• [TEXT EXCERPT]:
>>

[time-nuts] HP106B crystal oscillator

Bob Camp lists at rtty.us
Thu Mar 17 17:21:00 EDT 2011


Hi

Manson started out in Connecticut and then was bought out by Halicrafters. A
number of people at Manson decided that they didn't want to make the move to
Chicago after the buy out. The pre-move and post move Manson stuff was done
very differently, since it was done by a completely different bunch of
folks. 

Bob

-----Original Message-----
From: time-nuts-bounces at febo.com [mailto:time-nuts-bounces at febo.com] On
Behalf Of John Ackermann N8UR
Sent: Thursday, March 17, 2011 4:23 PM
To: Discussion of precise time and frequency measurement
Cc: David Olean K1WHS
Subject: Re: [time-nuts] HP106B crystal oscillator

Dave, I haven't seen an actual Manson standard, but I do recall that one 
was listed in an ancient Tucker catalog (from the early 80s).  I'm just 
now unpacking my library after our move, and should soon uncover that 
catalog if I still have it.  Let me know if you'd like me to scan the 
Manson info for you -- it's only a picture and a few words, plus 
Tucker's used price.

<<

According to the email text about the HP106B crystal oscillator, in which state did Manson start out?

• [EXTRACTED RECORDS]:

>>

First-principles data

Task: estimate the DFT (r2SCAN) result for BaRh₃O₆ in Cmcm, orthorhombic.
Answer: theoretical density 6.09 g/cm^3, energy relative to the most stable decomposition products 1 meV/atom, cohesive energy per atom 4.96 eV atom⁻¹ and total DOS at the Fermi energy 0.34 per eV per atom

Task: estimate the DFT (r2SCAN) result for interstitial H in ZrMnNi4 in F-43m.
Answer: single-atom hydrogen binding energy in the host -0.20 eV, volume change on inserting one H atom 2.6 Å^3, difference in total cell magnetic moment (with minus without one interstitial H atom) -0.47 μB and net magnetic moment reduction caused by one added H atom 0.47 μB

Y2ScAlO6 [P-6m2]
functional: AM05
cell volume per atom: 12.6 Å3/atom

NaLiH2 [P4/mmm], (001) plane strained biaxially by -2%
functional: GW (G₀W₀@PBE)
calculated band-gap energy: 5.68 eV

Cu3Al [Pmmn], -2% biaxial strain in the (001) plane
functional: EAM (force field)
remark: doubtful: it relaxed to a cell whose proportions differ from the given one's by over 8%
cell volume per atom: 11.6 Å3/atom

AgCu2Al [R-3m], at 8 GPa
functional: optB88-vdW
electronic density of states near the Fermi level (within about 0.2 eV): 0.261 states/eV per atom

At the PET-MAD-S 1.6 (machine-learned potential) level, Ti3WRu4 (Pmmm, #47) shows a compression modulus of 176 GPa.
According to PET-OMat-S (machine-learned potential), LaAgPdIn (R3m) has a compression modulus of 63 GPa.
At the HSE06 level, La2MgZnN (P4/mmm) shows a compression modulus of 69 GPa.
At the PET-OMAD-S (machine-learned potential) level, ordered Sr1.5Ca1.5Ag2Zn (C2/m, #12) shows a compression modulus of 34 GPa.
At the PET-OMat-S (machine-learned potential) level, ordered Y2Se2.5S0.5 (P-1, #2) shows a compression modulus of 44 GPa.
At the PBEsol level, Zn5CdS4Te2 (Cm, #8) shows a compression modulus of 64 GPa.
At the MACE-MPA-0 (machine-learned potential) level, CaGeSe2 (Pm, #6) shows a compression modulus of 39 GPa.
According to MACE-MPA-0 (machine-learned potential), ZrNi2Cu (P4/mmm, #123) has a compression modulus of 149 GPa.
At the PET-MAD-S 1.6 (machine-learned potential) level, Ca2RuIrGaSi (Pmm2, #25) shows a compression modulus of 28 GPa.
At the PBEsol level, Ag8B3C (Pm-3m, #221) shows a compression modulus of 141 GPa.
At the LDA level, K3H2Br (P-3m1, #164) shows a compression modulus of 17 GPa.
According to PBEsol, MgRh2Al (P4/mmm, #123) has a compression modulus of 172 GPa.
According to rev-vdW-DF2, Al2SSe2 (Imm2, #44) has a compression modulus of 35 GPa.
At the SevenNet-0 (machine-learned potential) level, HfTiCoNi (Amm2, #38) shows a compression modulus of 146 GPa.
According to HSE06, Sc3RhIn2 (P4/mmm) has a compression modulus of 86 GPa.
At the HSE06+D3(BJ) level, Sn2TiS3Se3 (P3m1, #156) shows a compression modulus of 44 GPa.
At the PBEsol level, TiNi5 (Cmmm, #65) shows a compression modulus of 220 GPa.
According to rVV10, Rh3P3I5F (P31m, #157) has a compression modulus of 40 GPa.
According to EAM (force field), CoPt2Cu3 (Cmcm, #63) has a compression modulus of 181 GPa.
According to PBEsol, YScCS (P63mc) has a compression modulus of 122 GPa.
According to HSE06, ordered Ba2Sb0.5As0.5 (Cmcm, #63) has a compression modulus of 25 GPa.
At the PET-MAD-S 1.6 (machine-learned potential) level, LaTiN2 (R-3m, #166) shows a compression modulus of 179 GPa.
According to PBEsol, Sr2CdS3 (Immm, #71) has a compression modulus of 59 GPa.
According to PET-OMat-S (machine-learned potential), Hf2WAu (P4/mmm, #123) has a compression modulus of 152 GPa.
According to PBEsol, LuSbO4 (Cmmm, #65) has a compression modulus of 178 GPa.
At the PBEsol level, ordered Y2In0.5Ga1.5Se (Pm, #6) shows a compression modulus of 76 GPa.
In the lab, Ge (diamond, Fd-3m) shows a bulk modulus of 74.9 GPa (0 K). According to PBEsol, hexagonal-diamond Ge (P63/mmc, #194) has a compression modulus of 68 GPa.
According to PET-OMAD-S (machine-learned potential), Zr4CN3 (Pmmm, #47) has a compression modulus of 232 GPa.
At the SevenNet-0 (machine-learned potential) level, ordered CuSn0.5Ge0.5As2 (I-4, #82) shows a compression modulus of 62 GPa.
At the LDA level, Ag2Sb (Fm-3m, #225) shows a compression modulus of 87 GPa.
According to PET-MAD-S 1.6 (machine-learned potential), MgAg2SiTe4 (I-4, #82) has a compression modulus of 43 GPa.
At the PBEsol level, TaCuZn2 (P4mm, #99) shows a compression modulus of 146 GPa.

Computed values

Compound; Symmetry; Functional; Color coordinate L*; CIELAB a*; b*; CIELAB chroma C*
orthorhombic titanium ruthenium boride (Ti2Ru5B4); No. 55; DFT (r2SCAN); 77; 0.00; -2; 2
monoclinic Ba-Pt-Sn compound BaPt2Sn2; No. 11; DFT (r2SCAN); 83; -3; 17; 17
cubic Li-Mg-Pt-Sn compound LiMgPtSn; No. 216; DFT (r2SCAN); 50; 40; -27; 48
tetragonal scandium nickel carbide (Sc2Ni6C); No. 123; DFT (r2SCAN); 79; 1; 8; 8
orthorhombic In-Ga-Sn compound In2Ga4Sn; No. 65; DFT (r2SCAN); 96; 0.00; -1; 1
cubic Ta-Nb-Ru compound Ta2NbRu; No. 225; DFT (r2SCAN); 81; 3; 0.00; 3
tetragonal In-Ga compound In2Ga; No. 140; DFT (r2SCAN); 95; 0.00; 0.00; 0.00
orthorhombic Ir-Cu-Ga compound IrCu5Ga2; No. 55; DFT (r2SCAN); 82; 0.00; 6; 6
tetragonal Nb-Rh-Ir compound Nb3RhIr2; No. 123; DFT (r2SCAN); 81; -2; -3; 3
Mn2ZnC; R3m; DFT (r2SCAN); 75; 0.00; 3; 3
tetragonal calcium nickel iridium nitride (Ca2NiIrN2); No. 136; DFT (r2SCAN); 71; 1; 7; 7
hexagonal Sc-Ru-In compound Sc6RuIn2; No. 189; DFT (r2SCAN); 70; 5; -1; 5
rhombohedral Ca-Au-Sn compound Ca2Au15Sn2; No. 166; DFT (r2SCAN); 82; 4; 6; 7
rhombohedral Rh-Bi compound Rh2Bi3; No. 167; DFT (r2SCAN); 79; 2; 1; 2
AuSn4As2; P-1; r2SCAN+rVV10; 85; 0.00; 2; 2
monoclinic Au-Zn-Ga compound AuZn2Ga8; No. 12; DFT (r2SCAN); 89; 1; 0.00; 1
tetragonal lanthanum rhodium iridium silicide (La2RhIr3Si4); No. 115; DFT (r2SCAN); 75; 0.00; 8; 8
trigonal La-Y-Al compound La3YAl8; No. 156; DFT (r2SCAN); 83; 0.00; -1; 1
Rh2CuGa; P4/mmm; DFT (r2SCAN); 79; -1; 2; 2
monoclinic strontium gallium germanide (Sr2GaGe); No. 11; DFT (r2SCAN); 72; 2; -1; 2
orthorhombic tungsten molybdenum carbide (WMoC2); No. 25; DFT (r2SCAN); 74; 0.00; -4; 4
tetragonal Ta-Ru-Pd compound Ta2RuPd; No. 123; DFT (r2SCAN); 81; -2; 2; 2
rhombohedral Ca-Sc-Al compound CaSc3Al8; No. 160; DFT (r2SCAN); 83; -3; 7; 7
hexagonal neodymium palladium arsenide (NdPdAs); No. 194; DFT (r2SCAN); 75; 0.00; 12; 12
orthorhombic copper gold antimonide (Cu6Au5Sb); No. 71; DFT (r2SCAN); 85; 2; 7; 7
TiMoC2; R3m; DFT (r2SCAN); 79; 4; 7; 8
monoclinic iron aluminum silicide (Fe2Al3Si3); No. 14; DFT (r2SCAN); 75; -1; -2; 2
hexagonal Mg-Au-Al compound MgAu4Al2; No. 194; DFT (r2SCAN); 91; -1; 1; 1
Ca3MgSc3Se8; R-3m; DFT (r2SCAN); 53; 1; -9; 9
MgVGe; P4/nmm; DFT (r2SCAN); 74; 1; 0.00; 1
tetragonal La-Mg-In compound LaMg2In; No. 123; DFT (r2SCAN); 84; -3; 8; 8
La2PtSn3; Cm; DFT (r2SCAN); 78; 1; 3; 3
DFT results

According to DFT (r2SCAN), TiNiSi (space group P63mc) has a calculated band gap of 0.00 eV.
At the HSE12 level, Mg2SiO4 (space group P-3m1) shows a calculated band gap of 7.20 eV. When Mg2SiO4 (forsterite, Pnma) is measured, the band gap is 8.7 eV (300 K, normal-incidence specular reflectance).
According to DD-r2SCANH, Na3In3SeS5 (space group P31m) (at 0.5 GPa) has a calculated band gap of 3.44 eV.
According to LAK, GaB3Sb3As (space group Pmm2) has a calculated band gap of 0.91 eV.
According to r2SCAN+rVV10, CaYCuGa (space group F-43m) has a calculated band gap of 0.00 eV.
At the LDA (VWN) level, Y3Co2Ga (space group P4/mmm) shows a calculated band gap of 0.00 eV.
According to HISS+SOC, WVC2 (space group R-3m) has a calculated band gap of 0.00 eV.
At the hybrid DFT (HSE06) level, RbHgF (space group P4/nmm) (remark: doubtful: it relaxed to a cell whose proportions differ from the given one's by over 8%) shows a calculated band gap of 2.64 eV.
At the DFT-PBEsol level, Sn6SiC (space group P3m1) shows a calculated band gap of 0.00 eV.
According to HSEsol, Ag4Cu2Ga (space group I4/mmm) has a calculated band gap of 0.00 eV.
According to hybrid DFT (HSE06), PdNiSn4 (space group R-3m) (on the lattice of CoNiSn4) has a calculated band gap of 0.00 eV.
According to hybrid DFT (HSE06), AgGaTe2 (space group R3m) has a calculated band gap of 0.00 eV. In experiments on AgGaTe2 (chalcopyrite, I-42d), the band gap is 1.32 eV (300 K).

<<

• [REPLY TO THE EXERCISE]: Connecticut